▸ WHAT TO PRODUCE: Your answer must be every line of the data that contains "site".

▸ Collected data:
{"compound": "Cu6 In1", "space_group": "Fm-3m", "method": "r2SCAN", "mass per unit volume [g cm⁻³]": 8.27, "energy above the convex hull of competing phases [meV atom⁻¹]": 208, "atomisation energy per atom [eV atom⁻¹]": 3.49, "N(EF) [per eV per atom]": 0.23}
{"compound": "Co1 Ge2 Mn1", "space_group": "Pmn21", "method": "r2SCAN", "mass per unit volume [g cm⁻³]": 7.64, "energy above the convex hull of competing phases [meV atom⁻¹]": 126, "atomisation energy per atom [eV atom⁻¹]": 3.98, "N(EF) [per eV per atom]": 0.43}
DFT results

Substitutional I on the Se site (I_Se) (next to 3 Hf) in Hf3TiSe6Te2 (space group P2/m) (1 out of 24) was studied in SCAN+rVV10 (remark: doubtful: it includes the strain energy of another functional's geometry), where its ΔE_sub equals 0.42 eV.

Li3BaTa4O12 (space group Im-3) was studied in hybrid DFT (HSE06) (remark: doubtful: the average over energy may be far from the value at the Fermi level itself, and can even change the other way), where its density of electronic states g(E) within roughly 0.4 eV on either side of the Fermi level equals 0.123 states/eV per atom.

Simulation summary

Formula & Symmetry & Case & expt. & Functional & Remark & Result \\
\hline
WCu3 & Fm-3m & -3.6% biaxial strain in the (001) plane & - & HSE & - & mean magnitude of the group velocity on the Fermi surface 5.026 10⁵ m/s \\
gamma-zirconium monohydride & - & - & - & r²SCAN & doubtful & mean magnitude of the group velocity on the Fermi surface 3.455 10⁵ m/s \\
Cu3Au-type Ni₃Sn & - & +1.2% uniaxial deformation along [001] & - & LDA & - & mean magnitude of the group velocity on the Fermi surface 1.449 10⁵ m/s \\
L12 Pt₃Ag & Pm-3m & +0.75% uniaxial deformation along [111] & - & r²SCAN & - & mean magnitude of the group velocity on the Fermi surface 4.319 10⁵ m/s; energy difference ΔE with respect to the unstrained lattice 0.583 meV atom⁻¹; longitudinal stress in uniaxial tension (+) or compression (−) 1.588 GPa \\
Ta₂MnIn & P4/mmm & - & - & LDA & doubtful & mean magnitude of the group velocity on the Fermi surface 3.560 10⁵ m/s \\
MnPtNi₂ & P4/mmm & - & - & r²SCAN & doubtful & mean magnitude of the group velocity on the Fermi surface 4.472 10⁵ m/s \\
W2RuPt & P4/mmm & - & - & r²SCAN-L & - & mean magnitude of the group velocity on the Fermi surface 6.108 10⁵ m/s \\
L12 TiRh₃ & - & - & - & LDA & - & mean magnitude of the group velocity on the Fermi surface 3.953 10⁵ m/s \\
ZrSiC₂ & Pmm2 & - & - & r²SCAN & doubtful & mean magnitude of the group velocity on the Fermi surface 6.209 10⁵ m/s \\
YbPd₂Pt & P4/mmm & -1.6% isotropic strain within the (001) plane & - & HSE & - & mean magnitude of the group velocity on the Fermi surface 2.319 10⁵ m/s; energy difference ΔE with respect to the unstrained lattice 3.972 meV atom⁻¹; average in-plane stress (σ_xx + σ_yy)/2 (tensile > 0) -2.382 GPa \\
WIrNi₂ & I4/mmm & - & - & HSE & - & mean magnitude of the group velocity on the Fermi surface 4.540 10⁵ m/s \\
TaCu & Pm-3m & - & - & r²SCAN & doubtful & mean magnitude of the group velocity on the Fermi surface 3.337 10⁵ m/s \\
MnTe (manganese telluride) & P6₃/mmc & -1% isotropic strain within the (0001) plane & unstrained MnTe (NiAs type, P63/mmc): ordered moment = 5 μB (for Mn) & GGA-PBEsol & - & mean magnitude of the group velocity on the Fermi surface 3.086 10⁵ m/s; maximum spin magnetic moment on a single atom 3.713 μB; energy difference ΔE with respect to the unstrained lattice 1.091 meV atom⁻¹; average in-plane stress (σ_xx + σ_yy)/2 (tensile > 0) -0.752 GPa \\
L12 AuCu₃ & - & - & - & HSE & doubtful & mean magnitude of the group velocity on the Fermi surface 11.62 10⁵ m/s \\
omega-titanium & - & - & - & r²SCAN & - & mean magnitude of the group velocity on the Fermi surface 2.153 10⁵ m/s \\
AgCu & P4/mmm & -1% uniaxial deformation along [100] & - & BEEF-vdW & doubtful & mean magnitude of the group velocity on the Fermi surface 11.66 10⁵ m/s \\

...

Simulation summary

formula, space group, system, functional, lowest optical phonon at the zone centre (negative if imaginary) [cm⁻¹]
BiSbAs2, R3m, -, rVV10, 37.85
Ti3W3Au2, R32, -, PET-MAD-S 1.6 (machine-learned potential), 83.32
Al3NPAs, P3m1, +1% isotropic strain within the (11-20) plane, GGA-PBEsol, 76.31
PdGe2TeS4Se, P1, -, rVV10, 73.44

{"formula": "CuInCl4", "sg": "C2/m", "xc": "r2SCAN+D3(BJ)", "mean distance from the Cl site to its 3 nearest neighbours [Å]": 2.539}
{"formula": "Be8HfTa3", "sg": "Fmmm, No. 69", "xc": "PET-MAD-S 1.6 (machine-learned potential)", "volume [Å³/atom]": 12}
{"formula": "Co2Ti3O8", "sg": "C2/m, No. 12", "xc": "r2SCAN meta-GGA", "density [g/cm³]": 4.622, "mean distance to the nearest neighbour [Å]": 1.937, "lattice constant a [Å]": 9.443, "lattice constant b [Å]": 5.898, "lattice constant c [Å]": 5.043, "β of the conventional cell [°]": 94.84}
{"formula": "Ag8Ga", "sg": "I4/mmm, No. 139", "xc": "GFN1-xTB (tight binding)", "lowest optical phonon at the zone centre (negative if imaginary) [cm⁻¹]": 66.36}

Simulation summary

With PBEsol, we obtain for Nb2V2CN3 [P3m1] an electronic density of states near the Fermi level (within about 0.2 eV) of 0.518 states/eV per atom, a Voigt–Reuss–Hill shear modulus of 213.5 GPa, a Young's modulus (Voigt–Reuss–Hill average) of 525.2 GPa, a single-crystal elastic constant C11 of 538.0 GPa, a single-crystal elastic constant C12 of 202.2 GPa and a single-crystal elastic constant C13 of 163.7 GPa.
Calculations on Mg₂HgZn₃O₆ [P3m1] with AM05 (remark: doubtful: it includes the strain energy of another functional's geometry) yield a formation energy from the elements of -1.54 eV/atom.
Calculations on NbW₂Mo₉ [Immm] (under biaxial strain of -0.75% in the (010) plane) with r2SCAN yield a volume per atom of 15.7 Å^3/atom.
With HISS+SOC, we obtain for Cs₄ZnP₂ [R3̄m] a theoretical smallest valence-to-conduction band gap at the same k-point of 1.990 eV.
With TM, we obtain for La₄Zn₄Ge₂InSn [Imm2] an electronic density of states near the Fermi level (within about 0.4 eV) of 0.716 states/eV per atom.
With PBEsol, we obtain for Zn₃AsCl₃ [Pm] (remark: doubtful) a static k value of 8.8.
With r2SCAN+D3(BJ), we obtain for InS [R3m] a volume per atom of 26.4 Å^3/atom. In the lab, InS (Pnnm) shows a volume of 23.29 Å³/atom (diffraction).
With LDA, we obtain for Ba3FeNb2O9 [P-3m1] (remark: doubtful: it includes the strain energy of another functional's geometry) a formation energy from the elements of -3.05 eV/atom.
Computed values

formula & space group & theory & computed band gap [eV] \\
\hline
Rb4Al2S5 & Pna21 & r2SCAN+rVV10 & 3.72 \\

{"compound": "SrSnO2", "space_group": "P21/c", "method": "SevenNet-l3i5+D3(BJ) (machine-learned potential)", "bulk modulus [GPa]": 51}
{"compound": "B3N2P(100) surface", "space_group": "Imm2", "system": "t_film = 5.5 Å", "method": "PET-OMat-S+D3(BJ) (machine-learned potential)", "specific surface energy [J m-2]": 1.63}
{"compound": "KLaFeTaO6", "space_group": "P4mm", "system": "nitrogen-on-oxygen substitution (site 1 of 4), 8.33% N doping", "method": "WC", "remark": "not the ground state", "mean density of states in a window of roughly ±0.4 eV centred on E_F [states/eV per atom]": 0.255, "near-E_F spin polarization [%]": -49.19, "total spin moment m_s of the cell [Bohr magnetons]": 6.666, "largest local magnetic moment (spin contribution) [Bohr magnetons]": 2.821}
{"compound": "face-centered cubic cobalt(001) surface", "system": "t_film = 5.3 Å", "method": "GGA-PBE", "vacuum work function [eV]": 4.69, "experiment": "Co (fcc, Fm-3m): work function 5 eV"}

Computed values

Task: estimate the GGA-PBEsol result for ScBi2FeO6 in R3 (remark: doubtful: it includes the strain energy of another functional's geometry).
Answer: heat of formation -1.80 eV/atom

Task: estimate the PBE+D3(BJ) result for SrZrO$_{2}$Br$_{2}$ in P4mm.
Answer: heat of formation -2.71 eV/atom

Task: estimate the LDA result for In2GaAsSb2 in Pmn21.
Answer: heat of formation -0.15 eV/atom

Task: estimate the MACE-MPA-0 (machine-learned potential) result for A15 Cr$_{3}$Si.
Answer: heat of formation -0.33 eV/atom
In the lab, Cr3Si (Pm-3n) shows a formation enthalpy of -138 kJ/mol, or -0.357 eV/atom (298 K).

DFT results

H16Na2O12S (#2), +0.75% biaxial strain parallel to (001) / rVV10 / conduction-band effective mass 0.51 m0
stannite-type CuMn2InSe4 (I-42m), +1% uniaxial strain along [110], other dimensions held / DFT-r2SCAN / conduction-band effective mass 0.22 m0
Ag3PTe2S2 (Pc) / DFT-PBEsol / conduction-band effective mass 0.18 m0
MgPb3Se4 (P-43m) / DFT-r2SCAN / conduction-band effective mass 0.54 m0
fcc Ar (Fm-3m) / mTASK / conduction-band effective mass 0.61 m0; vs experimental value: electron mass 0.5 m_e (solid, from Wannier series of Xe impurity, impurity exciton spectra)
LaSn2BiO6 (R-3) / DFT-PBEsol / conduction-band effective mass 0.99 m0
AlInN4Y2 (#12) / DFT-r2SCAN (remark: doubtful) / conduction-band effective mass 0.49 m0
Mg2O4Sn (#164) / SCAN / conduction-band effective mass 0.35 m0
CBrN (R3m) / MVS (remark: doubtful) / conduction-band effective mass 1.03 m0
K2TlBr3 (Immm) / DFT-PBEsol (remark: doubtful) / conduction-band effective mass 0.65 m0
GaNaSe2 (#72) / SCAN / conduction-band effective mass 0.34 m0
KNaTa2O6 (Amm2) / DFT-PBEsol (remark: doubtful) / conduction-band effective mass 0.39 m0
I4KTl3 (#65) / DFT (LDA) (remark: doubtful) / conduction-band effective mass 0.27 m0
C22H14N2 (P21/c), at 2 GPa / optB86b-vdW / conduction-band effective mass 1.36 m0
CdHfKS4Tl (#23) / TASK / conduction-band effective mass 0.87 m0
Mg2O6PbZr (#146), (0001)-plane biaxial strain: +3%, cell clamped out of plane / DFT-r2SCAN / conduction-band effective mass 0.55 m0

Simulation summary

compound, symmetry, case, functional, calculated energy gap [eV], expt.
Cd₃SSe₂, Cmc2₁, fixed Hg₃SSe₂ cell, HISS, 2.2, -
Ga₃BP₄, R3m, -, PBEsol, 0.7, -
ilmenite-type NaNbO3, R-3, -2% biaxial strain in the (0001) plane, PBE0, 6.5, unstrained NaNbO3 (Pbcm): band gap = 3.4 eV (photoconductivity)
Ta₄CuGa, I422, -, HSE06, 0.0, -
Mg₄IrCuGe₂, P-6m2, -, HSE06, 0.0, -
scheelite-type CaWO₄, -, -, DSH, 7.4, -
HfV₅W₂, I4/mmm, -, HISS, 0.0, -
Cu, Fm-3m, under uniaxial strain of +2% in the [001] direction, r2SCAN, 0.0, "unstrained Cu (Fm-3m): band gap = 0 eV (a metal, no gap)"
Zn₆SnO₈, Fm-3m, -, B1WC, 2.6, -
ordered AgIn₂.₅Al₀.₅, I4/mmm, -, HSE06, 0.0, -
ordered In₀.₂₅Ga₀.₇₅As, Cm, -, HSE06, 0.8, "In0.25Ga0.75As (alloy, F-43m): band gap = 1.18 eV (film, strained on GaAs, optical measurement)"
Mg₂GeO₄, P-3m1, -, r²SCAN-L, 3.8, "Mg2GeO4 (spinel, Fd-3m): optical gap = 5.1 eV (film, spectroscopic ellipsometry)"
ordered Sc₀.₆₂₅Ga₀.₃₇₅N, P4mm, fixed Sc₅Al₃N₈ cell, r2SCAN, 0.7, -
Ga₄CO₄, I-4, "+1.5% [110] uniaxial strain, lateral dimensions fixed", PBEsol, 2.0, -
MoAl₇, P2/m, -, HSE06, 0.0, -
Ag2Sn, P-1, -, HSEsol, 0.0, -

▸ OUTPUT FOR THIS EXERCISE:
Substitutional I on the Se site (I_Se) (next to 3 Hf) in Hf3TiSe6Te2 (space group P2/m) (1 out of 24) was studied in SCAN+rVV10 (remark: doubtful: it includes the strain energy of another functional's geometry), where its ΔE_sub equals 0.42 eV.
{"formula": "CuInCl4", "sg": "C2/m", "xc": "r2SCAN+D3(BJ)", "mean distance from the Cl site to its 3 nearest neighbours [Å]": 2.539}
{"compound": "KLaFeTaO6", "space_group": "P4mm", "system": "nitrogen-on-oxygen substitution (site 1 of 4), 8.33% N doping", "method": "WC", "remark": "not the ground state", "mean density of states in a window of roughly ±0.4 eV centred on E_F [states/eV per atom]": 0.255, "near-E_F spin polarization [%]": -49.19, "total spin moment m_s of the cell [Bohr magnetons]": 6.666, "largest local magnetic moment (spin contribution) [Bohr magnetons]": 2.821}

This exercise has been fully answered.